Task to complete:
Only the lines from the first line of the records through the line containing "Computed values" belong in the answer. Copy them exactly.

(Collected data entries)
+ + + + + + +

DFT results

When H-exposed Si(001) with incorporated Al at Δμ_H = −0.12 eV is calculated with LDA, the surface energy is 0.373 J/m², the clearing potential is -1.05 eV, the mean surface stress is 0.441 N/m and the distance to a phase boundary is 0.085 eV.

Computed values

GGA-PBE run on WCr3O8 (Cmmm), +1.6% biaxial strain in the (001) plane, other dimensions held finished: density of states within about 0.4 eV of the Fermi energy = 0.241 states/eV per atom, spin polarization near the Fermi level = 86.28 %, highest spin moment of any atom = 2.740 μB
GGA-PBE run on fcc iridium finished: volume per atom = 15 Å3/atom [experiment: volume = 14.15 Å³/atom (diffraction)]
PET-OMat-S (machine-learned potential) run on hexagonal niobium diboride finished: lowest Γ-point phonon frequency excluding acoustic modes (imaginary reported as negative) = 406.4 cm-1
GGA-PBEsol run on In2GaAlS6 (R3) finished: volume per atom = 20 Å3/atom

+ + + + + + +

Expected answer:
DFT results

When H-exposed Si(001) with incorporated Al at Δμ_H = −0.12 eV is calculated with LDA, the surface energy is 0.373 J/m², the clearing potential is -1.05 eV, the mean surface stress is 0.441 N/m and the distance to a phase boundary is 0.085 eV.

Computed values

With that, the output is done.